Necrosociality in Amer. Poetry

General

Course Long Title

Necrosociality in Amer. Poetry

Subject Code

CHMN

Course Number

320

Academic Level

UG - Undergraduate

Description

San Francisco anarchist poet Jack Spicer once
wrote, in one of his letters to the then

already deceased Spanish poet and playwright
Federico García Lorca, "this is how we dead men
write to each other." Spicer famously conceived of
the speaker of a poem as being already
dead-something that enabled him to fashion a kind
of queer necro-underground in his work of the
1950s and early 1960s. In this he was
participating in a conception of poetry, poets and
poem-making that though certainly not-exclusively
American in any sense has been present in the work
of a wide range of North American poetries of the
last one hundred and sixty years.
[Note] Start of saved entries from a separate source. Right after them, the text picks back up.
Simulation summary

PET-OMat-S (machine-learned potential) run on BaZnO2 (space group Cmcm), at 5 GPa finished: lattice thermal conductivity at 300 K, averaged over x, y and z = 5.120 W/mK, average lattice thermal conductivity of the isotopically pure crystal at 300 K = 5.159 W/mK
SevenNet-0 (machine-learned potential) run on rhombohedral NaYIn2Br6 (space group R3, no. 146) finished: atomic volume = 36.2 Å³ per atom
GFN1-xTB (tight binding) run on rhombohedral HfSi5C6 (space group R3, no. 146), +3% isotropic strain within the (0001) plane finished: atomic volume = 12.6 Å³ per atom
DFT-r2SCAN run on rhombohedral CsClF6 (space group R-3, no. 148) finished: formation enthalpy = -1.29 eV/atom
PET-OMAD-S+D3(BJ) (machine-learned potential) run on SrMgPCl (space group P3m1) finished: formation enthalpy = -1.51 eV/atom
DFT-r2SCAN run on orthorhombic Ag2ScF5 (space group Immm, no. 71), lattice fixed to that of Ag2AlF5 finished: nearest-neighbor distance averaged over all atoms = 2.040 Å, average Sc-site bond length (6 nearest neighbors) = 1.944 Å
MACE-MPA-0 (machine-learned potential) run on Co4Si (space group I4/m) finished: C44 = 127.1 GPa, VRH Poisson's ratio = 0.326, polycrystalline longitudinal elastic wave velocity v_l = 6.301 km/s, S-wave velocity of the polycrystalline material = 3.199 km/s, Debye temperature Θ_D from the average sound velocity = 484.4 K
DFT-r2SCAN run on rhombohedral CaSnTe2 (space group R-3m, no. 166), lattice fixed to that of SrSnTe2 finished: nearest-neighbor distance averaged over all atoms = 3.286 Å, average Ca-site bond length (6 nearest neighbors) = 3.284 Å
DFT-r2SCAN run on monoclinic Sc2TaNbO8 (space group C2, no. 5) finished: static ε_r = 27.2
DFT-PBEsol run on tetragonal Zn5OSe4 (space group I-4m2, no. 119) (remark: doubtful) finished: average ε_∞ = 7.635, long-wavelength refractive index n_∞ averaged over polarisation directions = 2.763
HSE06+D3(BJ) run on trigonal Hf4TiS6Se4 (space group P3m1, no. 156), +1% strain along the [1-100] axis, no transverse cell relaxation finished: theoretical lowest direct band-gap energy E_dir = 0.956 eV, energy difference ΔE with respect to the unstrained lattice = 0.996 meV atom⁻¹, uniaxial tensile stress (negative in compression) = 1.455 GPa
PBEsol+D3(BJ) run on cubic Si4C3Ge (space group P-43m, no. 215), -1.5% isotropic strain within the (001) plane (remark: doubtful: the k-mesh, or the interpolation on it, may be too coarse) finished: electronic density of states near the Fermi level (within about 0.2 eV) = 0.149 states/eV per atom
DFT-r2SCAN run on tetragonal Zr3FeZn2 (space group P4/mmm, no. 123) finished: magnetic moment = 0.07 μB per atom
DFT-r2SCAN run on cubic Nb2TiMo (space group Fm-3m, no. 225), lattice fixed to that of Nb2WMo finished: electrical resistivity at 300 K = 24.9 uOhm cm
DFT-r2SCAN run on LaHfNbO6 (space group P-31c), +1% biaxial strain in the (0001) plane, other dimensions held finished: min. optical phonon freq. at Γ (imag. as negative) = 64.83 cm-1, average ε_∞ = 4.305, long-wavelength refractive index n_∞ averaged over polarisation directions = 2.075, optical anisotropy Δn (n_e − n_o) = -0.192
r2SCAN+rVV10 run on tetragonal SnGeO2 (space group P4/nmm, no. 129) (remark: without LO-TO splitting) finished: maximum zone-center phonon frequency (no LO-TO splitting) = 557 cm-1
MACE-MPA-0 (machine-learned potential) run on LaNi2Ga (space group R-3m) finished: C44 = 24.66 GPa, VRH Poisson's ratio = 0.321, polycrystalline longitudinal elastic wave velocity v_l = 4.210 km/s, S-wave velocity of the polycrystalline material = 2.162 km/s, Debye temperature Θ_D from the average sound velocity = 272.4 K
DFT-r2SCAN run on La3RuZn2 (space group P4/mmm) finished: electronic density of states near the Fermi level (within about 0.2 eV) = 0.994 states/eV per atom
DFT-PBEsol run on monoclinic Al3BN2As2 (space group Cm, no. 8) (remark: without LO-TO splitting) finished: maximum zone-center phonon frequency (no LO-TO splitting) = 794 cm-1
MACE-MPA-0 (machine-learned potential) run on Zr3IrRh2Zn3 (space group P-62m) finished: atomic volume = 17.2 Å³ per atom
DFT-PBEsol run on KZrF5 (space group Immm) (remark: without LO-TO splitting) finished: maximum zone-center phonon frequency (no LO-TO splitting) = 593 cm-1
DFT-PBEsol run on tetragonal SrCo2CuO4 (space group P4/mmm, no. 123) finished: atomic volume = 13.0 Å³ per atom
DFT-PBEsol run on InB3P2Sb2 (space group C2) finished: Hill shear modulus = 68.43 GPa, E_Hill = 168.1 GPa, VRH Poisson's ratio = 0.228, empirical Vickers hardness estimate = 10.33 GPa, polycrystalline longitudinal elastic wave velocity v_l = 5.996 km/s, S-wave velocity of the polycrystalline material = 3.559 km/s
HSE12s run on tetragonal MgSn8 (space group I4/mmm, no. 139) finished: electronic density of states near the Fermi level (within about 0.2 eV) = 0.465 states/eV per atom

This conception
points to an understanding of literature itself as
a "necrosocial" dimension, a social space of
experience that is often a very intense one for
the writer and reader while remaining
simultaneously an impossible one in the sense that
socializing with the dead would be, from most
perspectives, empirically impossible. This
understanding has proved important in different
way for North American poets engaging in various
Feminist, Indigenous, African American and
generally counter-cultural necro-undergrounds of
their own makings and desires. This course will
feature the work of poets such as Walt Whitman,
Emily Dickinson, Allen Ginsberg, Alice Notley,
Dorothea Lasky, CAConrad, Nathaniel Mackey,
Dolores Dorantes, Fred Moten, Cedar Sigo, Hoa
Nguyen, and others. Students will engage with this
work and related ideas in class discussions, and
critical and creative writing assignments.